Add matrix approach to heat equation

2020-09-19 14:00:18 +02:00 · 2020-09-19 14:00:18 +02:00 · 67f097cf31
parent 0cfd41845b
commit 67f097cf31
4 changed files with 134 additions and 3 deletions
--- a/heat-equation/Cargo.toml
+++ b/heat-equation/Cargo.toml
@ -6,6 +6,7 @@ edition = "2018"


 [dependencies]
-sbp = { path = "../sbp" }
+sbp = { path = "../sbp", features = ["sparse"] }
 ndarray = "0.13.1"
 plotters = { version = "0.3.0", default-features = false, features = ["bitmap_gif", "bitmap_backend", "line_series"] }
+sprs = "0.7.0"

----------

AIM OF THE EXERCISE: From the heat equation commit, list every crate named under [dependencies] in the updated Cargo.toml.

SUPPLIED DATA:
----------

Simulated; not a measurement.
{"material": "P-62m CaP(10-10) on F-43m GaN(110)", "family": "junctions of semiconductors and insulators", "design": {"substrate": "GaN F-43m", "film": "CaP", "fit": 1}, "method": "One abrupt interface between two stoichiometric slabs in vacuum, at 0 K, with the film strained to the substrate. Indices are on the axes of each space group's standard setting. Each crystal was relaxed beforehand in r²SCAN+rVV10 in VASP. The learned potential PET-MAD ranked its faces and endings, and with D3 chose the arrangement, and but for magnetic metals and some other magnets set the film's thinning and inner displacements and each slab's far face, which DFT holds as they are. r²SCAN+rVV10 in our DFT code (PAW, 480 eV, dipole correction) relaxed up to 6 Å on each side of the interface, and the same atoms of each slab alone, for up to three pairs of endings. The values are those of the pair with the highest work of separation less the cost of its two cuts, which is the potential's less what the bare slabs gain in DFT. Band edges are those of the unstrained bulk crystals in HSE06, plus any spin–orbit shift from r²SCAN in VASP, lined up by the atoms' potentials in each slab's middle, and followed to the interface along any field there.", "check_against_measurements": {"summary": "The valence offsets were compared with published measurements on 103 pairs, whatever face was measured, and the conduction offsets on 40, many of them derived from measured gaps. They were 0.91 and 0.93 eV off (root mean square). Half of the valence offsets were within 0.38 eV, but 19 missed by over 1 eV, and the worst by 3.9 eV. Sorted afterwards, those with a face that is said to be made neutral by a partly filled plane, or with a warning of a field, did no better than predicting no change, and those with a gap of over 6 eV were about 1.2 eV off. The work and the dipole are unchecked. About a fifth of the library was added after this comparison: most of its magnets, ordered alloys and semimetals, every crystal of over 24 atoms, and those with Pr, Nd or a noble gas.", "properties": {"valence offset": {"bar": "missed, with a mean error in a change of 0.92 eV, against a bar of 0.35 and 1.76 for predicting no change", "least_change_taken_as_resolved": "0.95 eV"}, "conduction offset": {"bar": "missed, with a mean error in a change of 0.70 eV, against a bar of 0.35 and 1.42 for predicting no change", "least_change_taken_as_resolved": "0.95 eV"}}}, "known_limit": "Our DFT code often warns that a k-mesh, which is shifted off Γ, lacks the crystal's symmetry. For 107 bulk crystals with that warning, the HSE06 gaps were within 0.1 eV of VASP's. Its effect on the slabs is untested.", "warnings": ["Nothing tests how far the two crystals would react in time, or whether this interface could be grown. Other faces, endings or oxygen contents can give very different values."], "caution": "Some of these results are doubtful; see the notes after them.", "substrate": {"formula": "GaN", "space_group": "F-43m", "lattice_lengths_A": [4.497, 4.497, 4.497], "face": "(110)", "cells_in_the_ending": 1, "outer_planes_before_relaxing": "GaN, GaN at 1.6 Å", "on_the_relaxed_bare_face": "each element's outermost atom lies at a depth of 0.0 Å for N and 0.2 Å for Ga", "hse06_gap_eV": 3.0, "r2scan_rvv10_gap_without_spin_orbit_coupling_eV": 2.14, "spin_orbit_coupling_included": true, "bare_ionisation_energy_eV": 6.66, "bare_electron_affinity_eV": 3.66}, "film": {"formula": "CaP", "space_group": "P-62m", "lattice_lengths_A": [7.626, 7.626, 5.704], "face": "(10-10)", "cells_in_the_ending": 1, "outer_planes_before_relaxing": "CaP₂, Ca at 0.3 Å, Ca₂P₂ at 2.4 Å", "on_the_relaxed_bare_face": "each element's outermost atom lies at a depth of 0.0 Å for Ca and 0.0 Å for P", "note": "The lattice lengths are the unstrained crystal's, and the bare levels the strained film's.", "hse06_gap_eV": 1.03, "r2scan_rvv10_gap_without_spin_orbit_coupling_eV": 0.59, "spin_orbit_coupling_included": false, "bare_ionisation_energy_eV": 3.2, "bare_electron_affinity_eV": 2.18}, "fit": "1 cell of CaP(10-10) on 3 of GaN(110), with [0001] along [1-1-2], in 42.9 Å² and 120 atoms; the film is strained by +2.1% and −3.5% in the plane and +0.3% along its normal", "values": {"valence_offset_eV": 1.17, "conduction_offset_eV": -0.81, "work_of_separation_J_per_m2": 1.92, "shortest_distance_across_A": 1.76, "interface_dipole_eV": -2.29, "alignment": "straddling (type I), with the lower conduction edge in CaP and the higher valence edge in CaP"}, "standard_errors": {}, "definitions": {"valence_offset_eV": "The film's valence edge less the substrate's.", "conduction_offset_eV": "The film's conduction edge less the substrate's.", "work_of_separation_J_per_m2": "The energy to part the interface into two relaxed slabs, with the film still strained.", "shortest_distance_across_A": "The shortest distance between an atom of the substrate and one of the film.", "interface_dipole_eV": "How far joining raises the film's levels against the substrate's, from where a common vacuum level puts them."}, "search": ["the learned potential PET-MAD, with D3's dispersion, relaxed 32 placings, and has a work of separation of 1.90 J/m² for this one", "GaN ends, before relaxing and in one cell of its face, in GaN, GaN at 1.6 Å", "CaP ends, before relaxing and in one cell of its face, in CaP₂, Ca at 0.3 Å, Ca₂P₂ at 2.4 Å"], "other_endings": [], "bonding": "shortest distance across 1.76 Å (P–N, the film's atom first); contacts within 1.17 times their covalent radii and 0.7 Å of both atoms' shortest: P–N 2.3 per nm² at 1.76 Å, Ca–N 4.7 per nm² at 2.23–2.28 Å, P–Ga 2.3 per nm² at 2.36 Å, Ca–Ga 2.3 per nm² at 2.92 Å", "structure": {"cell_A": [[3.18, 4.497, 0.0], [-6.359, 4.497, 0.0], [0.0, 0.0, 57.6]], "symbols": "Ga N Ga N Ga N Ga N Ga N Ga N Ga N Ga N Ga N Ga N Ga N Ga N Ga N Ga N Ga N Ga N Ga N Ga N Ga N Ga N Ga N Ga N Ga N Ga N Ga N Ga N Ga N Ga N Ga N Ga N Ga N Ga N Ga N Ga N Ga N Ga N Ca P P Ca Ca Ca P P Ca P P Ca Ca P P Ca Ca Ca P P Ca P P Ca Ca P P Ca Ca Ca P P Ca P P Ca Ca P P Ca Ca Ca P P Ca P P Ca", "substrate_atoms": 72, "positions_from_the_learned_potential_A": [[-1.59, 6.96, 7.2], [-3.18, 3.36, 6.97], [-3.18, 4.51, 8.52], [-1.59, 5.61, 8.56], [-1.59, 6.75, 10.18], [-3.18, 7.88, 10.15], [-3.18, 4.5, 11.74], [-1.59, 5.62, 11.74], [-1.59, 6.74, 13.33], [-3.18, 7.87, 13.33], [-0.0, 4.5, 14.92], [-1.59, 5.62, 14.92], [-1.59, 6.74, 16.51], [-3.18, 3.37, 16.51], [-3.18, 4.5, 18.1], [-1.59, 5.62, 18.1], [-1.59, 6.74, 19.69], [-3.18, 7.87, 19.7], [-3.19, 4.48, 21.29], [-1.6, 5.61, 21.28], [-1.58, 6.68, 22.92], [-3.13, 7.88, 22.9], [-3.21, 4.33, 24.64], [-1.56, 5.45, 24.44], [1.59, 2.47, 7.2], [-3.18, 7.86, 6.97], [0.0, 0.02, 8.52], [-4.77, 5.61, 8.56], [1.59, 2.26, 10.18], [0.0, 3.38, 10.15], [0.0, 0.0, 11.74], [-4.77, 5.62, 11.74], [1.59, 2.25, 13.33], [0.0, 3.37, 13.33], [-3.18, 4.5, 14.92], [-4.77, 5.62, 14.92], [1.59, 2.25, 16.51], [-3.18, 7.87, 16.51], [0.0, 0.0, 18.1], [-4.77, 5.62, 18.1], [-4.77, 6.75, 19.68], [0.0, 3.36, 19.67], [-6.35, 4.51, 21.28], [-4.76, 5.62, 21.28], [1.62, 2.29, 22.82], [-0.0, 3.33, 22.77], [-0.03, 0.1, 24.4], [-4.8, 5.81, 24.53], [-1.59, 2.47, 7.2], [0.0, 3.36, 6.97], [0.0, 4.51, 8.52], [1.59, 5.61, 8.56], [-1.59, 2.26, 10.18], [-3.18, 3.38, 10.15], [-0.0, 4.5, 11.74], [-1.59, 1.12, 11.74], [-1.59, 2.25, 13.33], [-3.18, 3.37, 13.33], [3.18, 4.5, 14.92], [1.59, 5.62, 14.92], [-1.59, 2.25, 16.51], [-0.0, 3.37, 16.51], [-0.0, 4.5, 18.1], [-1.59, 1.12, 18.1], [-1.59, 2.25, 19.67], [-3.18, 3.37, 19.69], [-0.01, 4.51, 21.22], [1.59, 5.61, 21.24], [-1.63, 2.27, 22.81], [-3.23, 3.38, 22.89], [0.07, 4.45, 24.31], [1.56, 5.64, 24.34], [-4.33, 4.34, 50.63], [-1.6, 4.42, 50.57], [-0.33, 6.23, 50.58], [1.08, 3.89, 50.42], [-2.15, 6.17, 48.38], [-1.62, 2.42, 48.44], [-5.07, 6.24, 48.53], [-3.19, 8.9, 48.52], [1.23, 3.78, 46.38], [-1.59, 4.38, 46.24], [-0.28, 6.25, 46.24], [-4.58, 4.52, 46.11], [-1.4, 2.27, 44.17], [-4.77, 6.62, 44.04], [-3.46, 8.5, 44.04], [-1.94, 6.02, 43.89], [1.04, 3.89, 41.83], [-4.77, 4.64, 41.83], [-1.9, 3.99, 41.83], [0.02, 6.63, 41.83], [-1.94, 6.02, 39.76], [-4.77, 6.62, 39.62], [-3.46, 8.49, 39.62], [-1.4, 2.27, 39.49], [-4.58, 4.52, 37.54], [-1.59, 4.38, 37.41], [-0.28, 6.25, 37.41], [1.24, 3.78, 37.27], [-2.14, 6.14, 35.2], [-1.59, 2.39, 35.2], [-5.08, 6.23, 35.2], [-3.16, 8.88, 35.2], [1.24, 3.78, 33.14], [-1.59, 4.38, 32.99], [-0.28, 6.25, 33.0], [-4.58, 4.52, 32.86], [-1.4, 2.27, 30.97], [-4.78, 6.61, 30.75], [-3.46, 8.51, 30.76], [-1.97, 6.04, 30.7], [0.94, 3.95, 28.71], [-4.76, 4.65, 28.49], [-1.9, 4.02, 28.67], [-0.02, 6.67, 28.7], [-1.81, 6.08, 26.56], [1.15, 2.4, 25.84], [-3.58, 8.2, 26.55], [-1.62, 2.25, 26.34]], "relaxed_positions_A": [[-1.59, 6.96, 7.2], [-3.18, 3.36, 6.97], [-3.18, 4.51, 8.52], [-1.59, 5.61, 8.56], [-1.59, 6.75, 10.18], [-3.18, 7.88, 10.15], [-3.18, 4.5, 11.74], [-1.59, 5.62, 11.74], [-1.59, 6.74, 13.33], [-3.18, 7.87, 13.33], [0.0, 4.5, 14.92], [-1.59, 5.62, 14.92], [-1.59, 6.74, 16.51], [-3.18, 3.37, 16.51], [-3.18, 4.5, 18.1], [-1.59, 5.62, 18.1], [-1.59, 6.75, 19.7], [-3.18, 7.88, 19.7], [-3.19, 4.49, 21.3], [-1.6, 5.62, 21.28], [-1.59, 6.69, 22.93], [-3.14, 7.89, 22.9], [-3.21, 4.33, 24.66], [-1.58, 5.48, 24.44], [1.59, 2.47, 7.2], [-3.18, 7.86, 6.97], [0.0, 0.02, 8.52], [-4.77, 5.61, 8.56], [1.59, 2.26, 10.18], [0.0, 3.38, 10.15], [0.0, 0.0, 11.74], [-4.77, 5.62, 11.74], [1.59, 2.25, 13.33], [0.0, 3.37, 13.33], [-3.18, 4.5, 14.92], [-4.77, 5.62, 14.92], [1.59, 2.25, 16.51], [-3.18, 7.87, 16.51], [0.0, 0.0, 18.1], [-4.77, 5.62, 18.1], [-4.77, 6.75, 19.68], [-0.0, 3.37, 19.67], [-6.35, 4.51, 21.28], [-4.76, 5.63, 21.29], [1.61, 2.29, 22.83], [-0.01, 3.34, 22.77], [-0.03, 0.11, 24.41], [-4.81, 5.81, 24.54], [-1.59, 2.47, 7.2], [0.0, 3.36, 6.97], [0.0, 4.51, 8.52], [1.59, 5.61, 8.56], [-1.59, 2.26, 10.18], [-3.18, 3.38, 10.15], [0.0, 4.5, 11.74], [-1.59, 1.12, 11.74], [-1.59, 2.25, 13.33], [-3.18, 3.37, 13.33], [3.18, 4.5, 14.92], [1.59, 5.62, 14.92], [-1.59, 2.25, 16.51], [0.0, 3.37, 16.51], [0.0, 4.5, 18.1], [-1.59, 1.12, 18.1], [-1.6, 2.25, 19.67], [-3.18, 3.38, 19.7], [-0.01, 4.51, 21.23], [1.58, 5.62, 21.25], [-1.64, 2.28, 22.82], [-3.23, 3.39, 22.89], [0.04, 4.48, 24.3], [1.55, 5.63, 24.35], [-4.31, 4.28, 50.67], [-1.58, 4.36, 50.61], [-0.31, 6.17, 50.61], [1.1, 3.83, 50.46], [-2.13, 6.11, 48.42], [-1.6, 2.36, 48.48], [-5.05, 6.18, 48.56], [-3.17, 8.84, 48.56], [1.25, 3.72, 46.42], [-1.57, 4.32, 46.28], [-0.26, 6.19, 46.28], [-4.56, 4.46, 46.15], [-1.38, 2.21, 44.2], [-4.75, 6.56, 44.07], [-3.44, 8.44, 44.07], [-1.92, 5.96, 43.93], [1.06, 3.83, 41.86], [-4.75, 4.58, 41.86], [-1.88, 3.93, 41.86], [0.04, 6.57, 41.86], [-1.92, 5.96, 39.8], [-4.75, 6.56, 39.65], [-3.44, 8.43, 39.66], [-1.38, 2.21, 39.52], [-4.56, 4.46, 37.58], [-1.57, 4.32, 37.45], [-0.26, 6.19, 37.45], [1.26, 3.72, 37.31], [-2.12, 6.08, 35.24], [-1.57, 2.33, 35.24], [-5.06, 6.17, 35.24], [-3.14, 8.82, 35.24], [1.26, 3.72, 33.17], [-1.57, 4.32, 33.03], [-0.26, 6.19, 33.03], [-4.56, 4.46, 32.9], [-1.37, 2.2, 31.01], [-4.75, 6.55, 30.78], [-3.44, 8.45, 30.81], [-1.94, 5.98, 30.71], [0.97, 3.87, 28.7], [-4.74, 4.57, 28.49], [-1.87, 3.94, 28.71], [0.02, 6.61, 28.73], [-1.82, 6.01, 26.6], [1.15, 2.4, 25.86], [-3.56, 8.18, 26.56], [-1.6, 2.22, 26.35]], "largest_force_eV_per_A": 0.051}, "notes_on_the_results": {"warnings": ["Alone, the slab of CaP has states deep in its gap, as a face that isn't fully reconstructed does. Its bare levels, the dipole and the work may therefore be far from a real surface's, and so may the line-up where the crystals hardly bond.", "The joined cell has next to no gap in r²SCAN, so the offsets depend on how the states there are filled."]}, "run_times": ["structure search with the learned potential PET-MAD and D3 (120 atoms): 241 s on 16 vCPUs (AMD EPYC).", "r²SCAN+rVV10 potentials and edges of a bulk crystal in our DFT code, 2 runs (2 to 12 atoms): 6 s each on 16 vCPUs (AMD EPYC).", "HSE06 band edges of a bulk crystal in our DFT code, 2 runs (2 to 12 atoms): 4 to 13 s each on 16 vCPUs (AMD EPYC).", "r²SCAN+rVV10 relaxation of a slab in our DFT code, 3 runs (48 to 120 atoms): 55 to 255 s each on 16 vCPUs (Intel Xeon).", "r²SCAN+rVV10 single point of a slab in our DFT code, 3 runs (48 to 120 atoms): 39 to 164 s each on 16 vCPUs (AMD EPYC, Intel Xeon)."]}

----------

YOUR SOLUTION: sbp, ndarray, plotters, sprs